When a falcon spreads her wings
To me, this idea that I get to decide how much I give, was mind-blowing. I had always assumed that if I would ignore my light it would go away, I could go hide in the darkness and I would be safe.
I did not want to recognise that I was already hiding my light, ignoring my essence, chaining my wings and people would still come to me, trust me, lean on me. I thought, “if I don’t like the answer, I will shed the responsibility, dive back in the L+U ocean and hide in my seal-skin.”
But for me, there is no magic in the ocean. I can play a game of make believe, forget my wings, learn how to swim and get fed up with people asking me to fly. But I do have wings, and people will expect me to fly — how could they not?
In the end it was not about choosing my essence. It was about realising I was the one trying to be a selkie. Accepting my R+U home set me free. Leaning into my essence helps me to embrace myself as I am.
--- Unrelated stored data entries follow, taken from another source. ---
Calculated properties

With PBEsol, we obtain for cadmium orthosilicate (space group C2/m) (remark: without LO-TO splitting) a top zone-centre optical mode of 766 1/cm.
With HSE06, we obtain for titanium platinum silicide (TiPt$_{6}$Si$_{4}$) (space group P$\bar{6}$m2) (remark: without LO-TO splitting) a top zone-centre optical mode of 480 1/cm.
With GFN1-xTB (tight binding), we obtain for InAl$_{4}$P$_{3}$As$_{2}$ (space group R3m) (at 1.5 gigapascals) (remark: without LO-TO splitting) a top zone-centre optical mode of 448 1/cm.
With MACE-MPA-0 (machine-learned potential), we obtain for barium gallium oxide (Ba$_{3}$Ga$_{4}$O$_{9}$) (space group R$\bar{3}$m) (remark: without LO-TO splitting) a top zone-centre optical mode of 638 1/cm.
With SevenNet-0 (machine-learned potential), we obtain for RbCo2P2 (space group I4/mmm) (on the lattice of CsCo2P2) (remark: without LO-TO splitting) a top zone-centre optical mode of 336 1/cm.
Calculations on cesium sodium mercury sulfide (CsNaHgS$_{2}$) (space group I$\bar{4}$m2) with HSE06 (remark: without LO-TO splitting) yield a top zone-centre optical mode of 276 1/cm.
With PBEsol, we obtain for Ti2MoAlC2 (space group P63mc) (remark: without LO-TO splitting) a top zone-centre optical mode of 693 1/cm.
Calculations on cobalt phosphoselenide (space group P2$_{1}$3) (constrained to the RhPSe lattice) with vdW-DF2 (remark: without LO-TO splitting) yield a top zone-centre optical mode of 307 1/cm.
With PBEsol, we obtain for InGa$_{3}$NP$_{2}$As (space group Pmm2) (-3% equibiaxial strain in (001)) (remark: without LO-TO splitting) a top zone-centre optical mode of 561 1/cm.
With PBE0-1/3, we obtain for CsRb$_{3}$K$_{2}$Tl$_{2}$Te$_{4}$ (space group Pm) (remark: without LO-TO splitting) a top zone-centre optical mode of 124 1/cm.
Calculations on InAl$_{3}$As$_{2}$Sb$_{2}$ (space group R3m) (constrained to the InAl$_{3}$P$_{2}$Sb$_{2}$ lattice) with PBEsol (remark: without LO-TO splitting) yield a top zone-centre optical mode of 376 1/cm.
With PBEsol, we obtain for chalcopyrite copper aluminum sulfide (+3% (110) biaxial strain, out-of-plane dimension fixed) (remark: without LO-TO splitting) a top zone-centre optical mode of 404 1/cm. When unstrained CuAlS2 (I-42d) is measured, the highest zone-centre phonon is 446 cm⁻¹ (single crystal, 300 K, Raman scattering).
With PBEsol, we obtain for beryllium mercury sulfide (BeHgS$_{2}$) (space group I$\bar{4}$2d) (remark: without LO-TO splitting) a top zone-centre optical mode of 536 1/cm.
With PBEsol, we obtain for orthorhombic lanthanum orthotantalate (uniaxial strain ∥ [010]: +2%) (remark: without LO-TO splitting) a top zone-centre optical mode of 820 1/cm. As measured, unstrained LaTaO4 (P21/c) has a highest zone-centre phonon of 832 cm⁻¹ (polycrystal, 97.5% dense, infrared reflectivity fit).
Calculations on intermetallic TaRuCo (space group P6$_{3}$/mmc) (+3% [0001] uniaxial strain, lateral dimensions fixed) with HSE06 (remark: without LO-TO splitting) yield a top zone-centre optical mode of 263 1/cm.
With HSE06, we obtain for zirconium tantalum niobium germanide (Zr$_{2}$TaNbGe$_{2}$) (space group Immm) (-1.5% equibiaxial strain in (001)) (remark: without LO-TO splitting) a top zone-centre optical mode of 291 1/cm.
With PET-OMat-S (machine-learned potential), we obtain for intermetallic Ti$_{3}$Bi$_{2}$ (space group R$\bar{3}$m) (remark: without LO-TO splitting) a top zone-centre optical mode of 226 1/cm.
Calculations on intermetallic MgZr$_{2}$Ti (space group P4/mmm) with PBEsol (remark: without LO-TO splitting) yield a top zone-centre optical mode of 253 1/cm.
With PBEsol, we obtain for magnesium zinc oxide (Mg$_{3}$ZnO$_{4}$) (space group C2/m) (remark: without LO-TO splitting) a top zone-centre optical mode of 546 1/cm.
Calculations on TiS (space group P63/mmc) (+1.5% shear strain between [11-20] and [1-100]) with HSE06 (remark: without LO-TO splitting) yield a top zone-centre optical mode of 355 1/cm.
With MACE-MPA-0 (machine-learned potential), we obtain for calcium metaniobate (space group C2/m) (remark: without LO-TO splitting) a top zone-centre optical mode of 814 1/cm. Experiment gives CaNb2O6 (Pbcn) a highest zone-centre phonon of 904 cm⁻¹ (powder, FT-Raman at room temperature).
Calculations on intermetallic NbIrPb (space group F$\bar{4}$3m) with PET-MAD-S 1.6 (machine-learned potential) (remark: without LO-TO splitting) yield a top zone-centre optical mode of 182 1/cm.
Calculations on Ba$_{2}$Ag$_{2}$SeTeBr$_{2}$ (space group P4mm) with PET-MAD-S 1.6+D3(BJ) (machine-learned potential) (remark: without LO-TO splitting) yield a top zone-centre optical mode of 159 1/cm.
With r²SCAN, we obtain for barium zirconium nitride (BaZrN$_{2}$) (space group P4/nmm) (remark: without LO-TO splitting) a top zone-centre optical mode of 716 1/cm.
With PBEsol, we obtain for calcium titanium nitride (CaTiN$_{2}$) (space group P4/nmm) (remark: without LO-TO splitting) a top zone-centre optical mode of 834 1/cm.
Calculations on D019 MoIr$_{3}$ (+2.4% equibiaxial strain in (11$\bar{2}$0)) with HSE06 (remark: without LO-TO splitting) yield a top zone-centre optical mode of 207 1/cm.
With PBEsol, we obtain for Pb$_{2}$ZnSSe$_{2}$ (space group P$\bar{3}$m1) (constrained to the Pb$_{2}$SnSSe$_{2}$ lattice) (remark: without LO-TO splitting) a top zone-centre optical mode of 186 1/cm.
Calculations on Sc$_{2}$PBi (space group P6$_{3}$/mmc) with r²SCAN (remark: without LO-TO splitting) yield a top zone-centre optical mode of 299 1/cm.
Calculations on Na2Ga2S2TeSe (space group Pm) with PET-MAD-S 1.6 (machine-learned potential) (remark: without LO-TO splitting) yield a top zone-centre optical mode of 460 1/cm.
Calculations on intermetallic TiAl$_{2}$ (space group Cmmm) (-3% (100) biaxial strain, out-of-plane dimension fixed) with PET-MAD-S 1.6 (machine-learned potential) (remark: without LO-TO splitting) yield a top zone-centre optical mode of 394 1/cm.
Calculations on LaSnN$_{2}$I (space group P2$_{1}$/m) (at 2 gigapascals) with PBEsol (remark: without LO-TO splitting) yield a top zone-centre optical mode of 675 1/cm.
With r²SCAN, we obtain for Sn8CSi (space group I-4) (remark: without LO-TO splitting) a top zone-centre optical mode of 519 1/cm.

Allowing luxury into my life teaches me to be kind to myself, to nourish my needs and kindle my flame.
Through the R+U strategy I am learning how to take up more space, to stop making the “burden of me” as small as possible. I am forced to not only think about my value, but to actively show that value to the world, no matter how vulnerable that makes me feel.
Because the truth is: I always felt vulnerable. Hiding from who I am didn’t give me any extra strength or power. It didn’t make me better equipped to deal with rejection or hurt. All it did, was clipping my wings.
When I wrote about “the warmth of the night, the comfort of a lonely fire, and the guidance of a thousand stars”, it was never about the darkness of the night, the rawness of the wild, the distance to the stars.
It was always about the light.
My light — and it is more than time I let it shine.